▶ **Exercise**
From the records below, print exactly the lines starting at the one containing "Eg^dir 0.328 eV" and ending at the one containing "Eg^dir 1.039 eV", ends included, and nothing else.

■ ■ ■ ■ ■

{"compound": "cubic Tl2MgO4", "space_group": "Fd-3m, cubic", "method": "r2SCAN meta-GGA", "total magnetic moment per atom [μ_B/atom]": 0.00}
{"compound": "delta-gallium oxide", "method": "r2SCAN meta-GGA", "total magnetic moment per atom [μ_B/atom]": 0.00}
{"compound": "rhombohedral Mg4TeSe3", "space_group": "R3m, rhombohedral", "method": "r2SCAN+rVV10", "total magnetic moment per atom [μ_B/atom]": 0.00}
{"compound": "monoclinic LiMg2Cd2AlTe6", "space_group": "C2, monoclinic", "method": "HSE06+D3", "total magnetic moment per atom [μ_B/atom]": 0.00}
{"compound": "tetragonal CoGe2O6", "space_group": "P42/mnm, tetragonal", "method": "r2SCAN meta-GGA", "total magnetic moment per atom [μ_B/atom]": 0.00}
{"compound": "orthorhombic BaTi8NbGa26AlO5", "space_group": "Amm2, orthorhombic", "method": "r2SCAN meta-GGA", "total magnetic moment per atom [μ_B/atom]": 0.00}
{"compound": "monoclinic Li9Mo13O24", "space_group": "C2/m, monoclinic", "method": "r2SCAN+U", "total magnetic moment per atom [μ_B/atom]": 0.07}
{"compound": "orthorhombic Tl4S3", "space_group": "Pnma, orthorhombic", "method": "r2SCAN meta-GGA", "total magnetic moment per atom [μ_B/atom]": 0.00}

■ ■ ■ ■ ■

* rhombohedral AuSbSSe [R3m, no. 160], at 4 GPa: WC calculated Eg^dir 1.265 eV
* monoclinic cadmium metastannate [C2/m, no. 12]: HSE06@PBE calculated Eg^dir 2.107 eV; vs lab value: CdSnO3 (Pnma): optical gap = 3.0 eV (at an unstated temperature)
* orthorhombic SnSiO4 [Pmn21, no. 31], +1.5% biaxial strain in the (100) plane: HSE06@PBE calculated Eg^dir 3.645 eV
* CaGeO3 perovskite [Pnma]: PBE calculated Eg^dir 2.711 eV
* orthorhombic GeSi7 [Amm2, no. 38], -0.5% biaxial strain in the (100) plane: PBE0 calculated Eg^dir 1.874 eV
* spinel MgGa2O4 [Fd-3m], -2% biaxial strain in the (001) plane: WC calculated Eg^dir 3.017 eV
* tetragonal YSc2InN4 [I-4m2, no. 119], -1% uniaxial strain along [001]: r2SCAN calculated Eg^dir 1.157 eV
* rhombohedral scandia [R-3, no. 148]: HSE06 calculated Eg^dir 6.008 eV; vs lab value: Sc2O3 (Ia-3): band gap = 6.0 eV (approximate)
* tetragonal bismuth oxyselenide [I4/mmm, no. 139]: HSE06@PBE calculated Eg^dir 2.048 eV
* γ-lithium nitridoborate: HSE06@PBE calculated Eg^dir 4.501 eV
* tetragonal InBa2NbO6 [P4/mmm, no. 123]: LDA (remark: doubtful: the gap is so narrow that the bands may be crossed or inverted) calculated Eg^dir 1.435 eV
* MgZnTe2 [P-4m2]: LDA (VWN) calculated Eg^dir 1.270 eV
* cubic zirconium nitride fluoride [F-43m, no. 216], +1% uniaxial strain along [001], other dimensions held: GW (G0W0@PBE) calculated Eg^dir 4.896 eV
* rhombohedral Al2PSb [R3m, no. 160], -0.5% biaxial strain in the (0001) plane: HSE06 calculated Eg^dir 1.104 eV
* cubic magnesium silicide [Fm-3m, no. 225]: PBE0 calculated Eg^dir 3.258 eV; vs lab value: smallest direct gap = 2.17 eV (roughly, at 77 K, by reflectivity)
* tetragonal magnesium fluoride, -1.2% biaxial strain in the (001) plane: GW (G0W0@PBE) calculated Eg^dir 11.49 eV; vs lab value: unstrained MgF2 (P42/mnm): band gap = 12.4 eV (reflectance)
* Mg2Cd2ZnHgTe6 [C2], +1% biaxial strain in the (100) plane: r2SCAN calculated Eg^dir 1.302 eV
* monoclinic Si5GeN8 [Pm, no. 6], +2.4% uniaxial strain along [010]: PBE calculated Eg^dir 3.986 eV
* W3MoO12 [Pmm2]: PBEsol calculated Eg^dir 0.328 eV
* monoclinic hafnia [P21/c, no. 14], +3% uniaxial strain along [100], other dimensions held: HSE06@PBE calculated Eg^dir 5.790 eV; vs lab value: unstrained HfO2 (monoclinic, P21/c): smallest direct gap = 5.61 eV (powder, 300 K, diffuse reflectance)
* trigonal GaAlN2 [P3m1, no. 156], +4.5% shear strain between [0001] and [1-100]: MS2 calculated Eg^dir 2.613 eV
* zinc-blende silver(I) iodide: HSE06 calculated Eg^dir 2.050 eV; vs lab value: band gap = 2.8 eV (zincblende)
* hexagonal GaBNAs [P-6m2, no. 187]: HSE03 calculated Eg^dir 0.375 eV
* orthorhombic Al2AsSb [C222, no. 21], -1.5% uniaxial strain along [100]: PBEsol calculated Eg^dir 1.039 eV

■ ■ ■ ■ ■

▶ **Response to this exercise**
* W3MoO12 [Pmm2]: PBEsol calculated Eg^dir 0.328 eV
* monoclinic hafnia [P21/c, no. 14], +3% uniaxial strain along [100], other dimensions held: HSE06@PBE calculated Eg^dir 5.790 eV; vs lab value: unstrained HfO2 (monoclinic, P21/c): smallest direct gap = 5.61 eV (powder, 300 K, diffuse reflectance)
* trigonal GaAlN2 [P3m1, no. 156], +4.5% shear strain between [0001] and [1-100]: MS2 calculated Eg^dir 2.613 eV
* zinc-blende silver(I) iodide: HSE06 calculated Eg^dir 2.050 eV; vs lab value: band gap = 2.8 eV (zincblende)
* hexagonal GaBNAs [P-6m2, no. 187]: HSE03 calculated Eg^dir 0.375 eV
* orthorhombic Al2AsSb [C222, no. 21], -1.5% uniaxial strain along [100]: PBEsol calculated Eg^dir 1.039 eV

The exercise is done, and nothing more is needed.